From barnstorming across the country to pitch his economic agenda, President Barack Obama knows that middle-class voters have little appetite for bailing out Detroit, the largest U.S. city to file for bankruptcy.
The Motor City is the poster child for virtually every urban ill that sent middle-class Americans scuttling to the suburbs in the middle of the 20th century: racial animosity, economic collapse, dysfunctional schools, an incompetent and corrupt local government, and the truculent hopelessness of the abandoned poor. The scale of Detroit’s debacle is unique, but you can find alarming similarities in urban areas from Rhode Island to California.
The president is right to argue that creating jobs for skilled workers with wages that put them comfortably in the middle class is the way forward for urban America. But like Detroit, too many cities lack the capital to create such positions. Helping cities raise money and attract a young, intelligent workforce will require governmental activism coupled with extraordinary restraint.
In Detroit, one solution that can be implemented immediately would be the creation of hybrid local-government structures — perhaps under joint-powers agreements with the state or nearby counties — that can sidestep the embedded and corrupt bureaucracy that bedevils the city.
Consider a city in which power devolves to neighborhoods or boroughs, relegating decision-making to the community level. In such a system, rather than operating as a centralized city, Detroit would function as a federation of communities in which the greater municipality is responsible for developing neighborhood laboratories of commercial innovation. These experimental neighborhoods would be free to tailor their public services and land-use policies to meet specific needs. Because the communities would be responsible for smaller areas of land, they could more easily deal with the issues that plague Detroit, such as redevelopment, security and road maintenance.
If these communities were properly structured, Detroit would have a recharged tax base, one no longer dependent on a single industry — automotive — and its subcontractors. A decentralized system could more effectively use whatever public funds are available to attract employers from different industries. This diversity would generate new revenue that would have to be shared by the existing city administration and the newly created communities, according to a negotiated formula — a process that would almost certainly require state oversight and mediation.
This is where the government would intervene. Like Detroit, the entire state of Michigan suffers from fleeing capital — both financial and human. The latter includes graduates of the state’s highly rated universities who leave to seek opportunities elsewhere. One of the things Michigan Governor Rick Snyder — the former chief executive officer of Gateway Inc. who memorably ran for office as “one tough nerd” — has done is to establish Develop Michigan, a nonprofit organization that places relatively small amounts of public money into privately managed investment funds.
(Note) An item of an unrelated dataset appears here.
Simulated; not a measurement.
{"formula": "ZnGaAlTe4", "space_group": "I-4", "property": "Seebeck coefficient against doping and temperature", "of": {"carriers": "holes"}, "method": {"name": "Boltzmann equation at a constant relaxation time, on HSE06's bands with spin–orbit coupling, as our own script fitted them to its levels and r²SCAN's", "program": "The DFT code and BoltzTraP2 26.3.1", "known_error": "In our only tests with gaps over 1 eV in r²SCAN, on three oxides and TiCoSb, whose gaps reach 2.2 eV, it fell short of all 14 measured coefficients, typically by a third."}, "notes": ["BoltzTraP2 interpolated the bands from 201 k-points that symmetry leaves distinct, and misses further points near the edges by about 1 meV.", "Each mass is that of one parabolic band with as many holes and the same conductivity or Seebeck coefficient.", "The values without an axis are for grains of all orientations side by side.", "While one sign of carrier conducts, the coefficient depends on how the relaxation time changes with energy, and not on its length. The second set of values has scattering in proportion to the density of states, which in doped crystals missed measurements by more, nearly always falling short, and sometimes had the wrong sign.", "The highest power factor is sought among the dopings of 10¹⁷ to 10²¹ per cm³ that give the coefficient the carriers' own sign, and leave the Fermi level within 0.5 eV of the gap.", "Doping only moves the Fermi level in the static crystal's bands, which is crude at 10²¹ per cm³. Phonon drag and polarons are left out, and whether the crystal can be so doped or so heated isn't calculated.", "The remaining notes are on the crystal's structure and ground state.", "The gap in r²SCAN+rVV10 is typically 20 to 30% too narrow, by our tests.", "With spin–orbit coupling a gap in r²SCAN+rVV10 is usually too narrow, so it needn't be nearer the real one than the gap without."], "caution": "Some of these results are doubtful; see the notes after them.", "values": {"net_doping_per_cm3": [1e+18, 1e+19, 1e+20, 1e+21], "seebeck_coefficient_microvolt_per_K": {"300 K": [480, 285, 115, 35], "600 K": [576, 379, 193, 68], "900 K": [636, 438, 248, 98]}, "seebeck_coefficient_with_scattering_by_density_of_states_microvolt_per_K": {"300 K": [407, 222, 75, 11], "600 K": [512, 316, 137, 25], "900 K": [568, 371, 182, 41]}, "seebeck_coefficient_by_axis_microvolt_per_K": {"a": {"300 K": [480, 285, 116, 35], "600 K": [576, 379, 193, 68], "900 K": [636, 439, 248, 97]}, "c": {"300 K": [479, 284, 115, 35], "600 K": [575, 378, 193, 69], "900 K": [636, 438, 247, 100]}}, "conductivity_over_relaxation_time_1e18_per_ohm_m_s": {"300 K": [0.05, 0.5, 4.8, 39], "600 K": [0.047, 0.47, 4.6, 38], "900 K": [0.044, 0.44, 4.3, 36]}, "conductivity_over_relaxation_time_by_axis_1e18_per_ohm_m_s": {"a": {"300 K": [0.05, 0.5, 4.8, 39], "600 K": [0.047, 0.47, 4.5, 38], "900 K": [0.044, 0.44, 4.3, 36]}, "c": {"300 K": [0.051, 0.51, 4.9, 39], "600 K": [0.048, 0.47, 4.6, 38], "900 K": [0.044, 0.44, 4.3, 36]}}, "undoped_seebeck_coefficient_microvolt_per_K": {"900 K": -60}, "undoped_seebeck_coefficient_with_scattering_by_density_of_states_microvolt_per_K": {"900 K": -553}, "undoped_seebeck_coefficient_by_axis_microvolt_per_K": {"a": {"900 K": -100}, "c": {"900 K": 29}}, "undoped_conductivity_over_relaxation_time_1e18_per_ohm_m_s": {"900 K": 0.00014}, "undoped_conductivity_over_relaxation_time_by_axis_1e18_per_ohm_m_s": {"a": {"900 K": 0.00015}, "c": {"900 K": 0.00013}}, "undoped_carriers_of_each_sign_per_cm3": {"900 K": 1500000000000000.0}, "fermi_level_below_the_valence_band_top_eV": {"300 K": [-0.07, -0.01, 0.09, 0.34], "600 K": [-0.21, -0.09, 0.06, 0.33], "900 K": [-0.37, -0.19, 0.01, 0.31]}, "conductivity_mass_in_electron_masses": {"300 K": [0.56, 0.56, 0.58, 0.73], "600 K": [0.6, 0.6, 0.62, 0.74], "900 K": [0.64, 0.64, 0.66, 0.78]}, "seebeck_mass_in_electron_masses": {"300 K": [0.9, 0.9, 0.92, 1.2], "600 K": [0.95, 0.95, 0.97, 1.2], "900 K": [1.0, 1.0, 1.0, 1.2]}, "highest_power_factor_over_relaxation_time_1e10_W_per_m_K2_s": {"300 K": 6.5, "600 K": 19, "900 K": 36}, "doping_at_that_power_factor_per_cm3": {"300 K": 8e+19, "600 K": 3e+20, "900 K": 6e+20}, "seebeck_coefficient_at_that_power_factor_microvolt_per_K": {"300 K": 129, "600 K": 117, "900 K": 126}, "gap_of_these_bands_eV": 1.67}, "structure": {"cell": {"a": 5.985, "c": 11.837}, "sites": [["Zn", "2a", 0, 0, 0], ["Ga", "2c", 0, 0.5, 0.25], ["Al", "2b", 0, 0, 0.5], ["Te", "8g", 0.2341, 0.263, 0.6328]], "relaxed_in": "r²SCAN+rVV10", "starting_structure": "a calculated one from the Open Quantum Materials Database"}, "ground_state": {"method": "r²SCAN+rVV10", "program": "dft", "energy_above_hull_meV_per_atom": 1, "magnetic_order": "none"}, "notes_on_the_results": {"notes": ["The bands are r²SCAN's, corrected by a fit to HSE06's own levels at 52 k-points. Near the edges the fit misses a point that is left out of it by about 2 meV, on average.", "The bands have a gap of 1.67 eV, against a gap of 1.26 eV in r²SCAN with spin–orbit coupling.", "Within 0.3 eV of their top, the valence bands have maxima at Γ (one valley) and at Γ (one valley, 0.02 eV lower).", "The undoped values hang on the gap, and the coefficient above all on the assumption that electrons and holes have the same relaxation time. At 900 K they hold only for a perfect crystal, since a real one's defects can outnumber so few carriers. At 900 K the coefficient can be tens of μV/K off, since the sums count no state over 18 kT from the Fermi level. At 300 and 600 K the gap is too wide for the sums to give them."]}, "run_times": {"this_property": ["r²SCAN single point, 2 runs (7 atoms): 8 s (4×4×4 k-mesh) and 10 s (200 k-points) on 4 vCPUs (AMD EPYC).", "r²SCAN single point with band energies, 2 runs (7 atoms, 4×4×4 k-mesh): 13 s (bands at 27 k-points) and 30 s (bands at 62 k-points) on 4 vCPUs (AMD EPYC).", "r²SCAN+SOC single point with band energies, 4 runs (7 atoms, 4×4×4 k-mesh): from 8 s (bands at 11 k-points) to 42 s (bands at 109 k-points) on 16 vCPUs, summing to 97 s.", "r²SCAN+SOC single point with band energies, 3 runs (7 atoms, 4×4×4 k-mesh): from 10 s (bands at 5 k-points) to 43 s (bands at 8 k-points) on 4 vCPUs, summing to 65 s.", "Gaussian-process model of a hybrid's correction to the bands, 3 runs: 1 to 2 s each on 4 vCPUs, summing to 5 s.", "HSE06+SOC single point with band energies, 2 runs (7 atoms, 16 k-points, light settings): 2.4 min (bands at 27 k-points) and 6.5 min (bands at 20 k-points) on 16 vCPUs.", "BoltzTraP2, band interpolation and Boltzmann transport (7 atoms, 16 bands, 201 irreducible k-points): 18 s on 4 vCPUs (AMD EPYC).", "BoltzTraP2, band interpolation and search for valleys (7 atoms, 16 bands, 201 irreducible k-points): 11 s on 4 vCPUs (AMD EPYC).", "Together these used 3.0 vCPU-hours."]}}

These small investments by the state have convinced private investors, pension funds and insurance companies to provide the rest of the money for Develop Michigan’s projects. Using this system, which is run by veterans of the Riordan administration in Los Angeles, the state has been able to leverage a few million dollars of public money into a quarter of a billion dollars in private financing. This is money that investors haven’t otherwise been willing to lend, no matter how worthy the project.
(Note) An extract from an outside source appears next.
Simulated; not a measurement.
{"formula": "La2Ni2O5", "space_group": "P4_2/m", "property": "large polarons", "method": {"name": "r²SCAN+U (U = 2.4 eV on Ni), by Fröhlich's model and Feynman's solution of it, from the band masses, the Born charges and the vibrations at Γ", "program": "dft", "known_error": "In our tests on six simple semiconductors and halides, the electrons' coupling lay within 20% of the value that follows from measurements in five (listed by Devreese, arXiv:cond-mat/0004497) and was half of it in CuCl (whose measured phonon we took from memory), and holes, edges of d or f bands and compounds of Pb, Bi or Po weren't tested."}, "notes": ["Masses are in electron masses, at the polar phonons' energy from each band edge, and α is the Fröhlich coupling. The model leaves out short-range forces, which can trap a carrier whatever its α.", "Here k is in the reciprocal vectors of the cell that is given.", "The remaining notes are on the crystal's structure and ground state.", "In a compound of low-spin Fe, Co or Ni without moments, the gap in r²SCAN+U can be too wide as well as too narrow."], "caution": "The crystal's structure or ground state is in some doubt; see the notes after the results.", "values": {"electron_frohlich_coupling": null, "electron_polaron_binding_meV": null, "electron_polaron_mass_m_e": null, "hole_frohlich_coupling": null, "hole_polaron_binding_meV": null, "hole_polaron_mass_m_e": null, "mean_longitudinal_polar_phonon_meV": 50}, "structure": {"cell": {"a": 6.631, "c": 5.386}, "sites": [["La", "4j", 0.1089, 0.27, 0], ["Ni", "4j", 0.4124, 0.6734, 0], ["O", "2e", 0, 0, 0.25], ["O", "8k", 0.2233, 0.5879, 0.2443]], "relaxed_in": "r²SCAN+U (U = 2.4 eV on Ni)", "starting_structure": "a guess, made by putting other elements into another crystal's structure, and relaxing or resizing it with learned potentials"}, "ground_state": {"method": "r²SCAN+U", "program": "dft", "energy_above_hull_meV_per_atom": 148, "magnetic_order": "none"}, "notes_on_the_results": {"notes": ["ε∞ is 5.59 and ε₀ is 15.5, and 1/ε∞ − 1/ε₀, as a mean over directions, is 0.115. The longitudinal polar modes that screen most lie between 23 and 74 meV. One mean stands for them only roughly.", "Electrons, at Γ: the conductivity mass is 2.8, and α uses ⟨√m⟩² = 2.8. Summed over the polar modes, α is 3.27, and with a mean phonon of 50 meV the length √(ħ/2mω) is 5.2 Å. The polaron is bound by 170 meV, and its mass is 5.8. So heavy a carrier, with so short a length, may really be a small polaron, which this model doesn't describe. None of these numbers for the electrons counts as a value, since in r²SCAN+U another valley at R, or a flat stretch of the band, lies within 0.05 eV of their edge, and the model leaves that out.", "Holes, at a point near k = (0.05, 0.23, 0.5): the conductivity mass is 7.0, and α uses ⟨√m⟩² = 29, over 2 bands. Summed over the polar modes, α is 10.55, and with a mean phonon of 50 meV the length √(ħ/2mω) is 1.6 Å. The polaron is bound by 730 meV, and its mass is 130. With the band's anisotropy, the coupling is taken to add to the polaron's mass as α = 7.30 would in a round band. The bands' mixing, which is left out, would make the polaron heavier. By direction and band, the masses run from about 12 to 120 or more, so one mass stands for them only roughly. The polaron's binding and mass are unsure, since so strongly coupled a carrier may well trap itself and hop, which a large polaron's model doesn't describe. None of these numbers for the holes counts as a value, since in some directions their band turns back short of the energy at which its mass is fitted, which can make the conductivity mass several times too light, and since in r²SCAN+U another valley at a point near k = (0, 0, 0.38), or a flat stretch of the band, lies within 0.05 eV of their edge, and the model leaves that out.", "The remaining notes are on the crystal's structure and ground state.", "Another structure of this formula, one from the Materials Project in space group Ima2, lies 72 meV per atom below the crystal.", "Another structure of this formula, one from the Materials Project in space group C2/c, lies 56 meV per atom below the crystal."]}, "run_times": {"this_property": ["r²SCAN+U DFPT Γ-point phonons, permittivity and Born charges with their ground state (18 atoms, 72 k-points, further k-points of its own for the field's response): 64 s on 16 vCPUs (AMD EPYC).", "r²SCAN+U single point with band energies, 2 runs (18 atoms, 160 k-points): 11 s (bands at 49 k-points) and 23 s (bands at 197 k-points) on 16 vCPUs (AMD EPYC).", "r²SCAN+U single point with band energies, 5 runs (18 atoms, 160 k-points): from 14 s (bands at 6 k-points) to 22 s (bands at 15 k-points) on 4 vCPUs (AMD EPYC), summing to 88 s.", "Together these used 32 vCPU-minutes."]}}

Michigan’s investments are also attracting the skilled workforce that mid-sized companies need to fuel the city and the state’s recovery. Young, educated workers have already begun drifting back into parts of Detroit’s urban core over the past few years.
Once the terms of Detroit’s new municipal system are established, it wouldn’t take much reinvestment before decentralized communities can use this funding to develop hubs devoted to technology, business-to-business services or the arts — cheap rents are the foundation of bohemia. Most plausible would be the advent of new districts that draw on Detroit’s rich history of industrial design. To begin to address Detroit’s chronic unemployment, the central city government could use some of its revived tax revenue to fund retraining programs specifically geared to the needs of whatever new companies take root in the surrounding communities.
The most fruitful innovations will occur in ways we can’t foresee. None of this will happen, though, if reinvestment comes with the usual strings attached. Public financing has a crucial role to play, but the government must also be willing to step out of the way.
Once a model of industrialized efficiency, Detroit is now a tragic example of urban decline. The city has nothing to lose by innovating, and experience elsewhere suggests there is a lot to be gained. If it succeeds, Detroit could soon become the model of post-industrial recovery.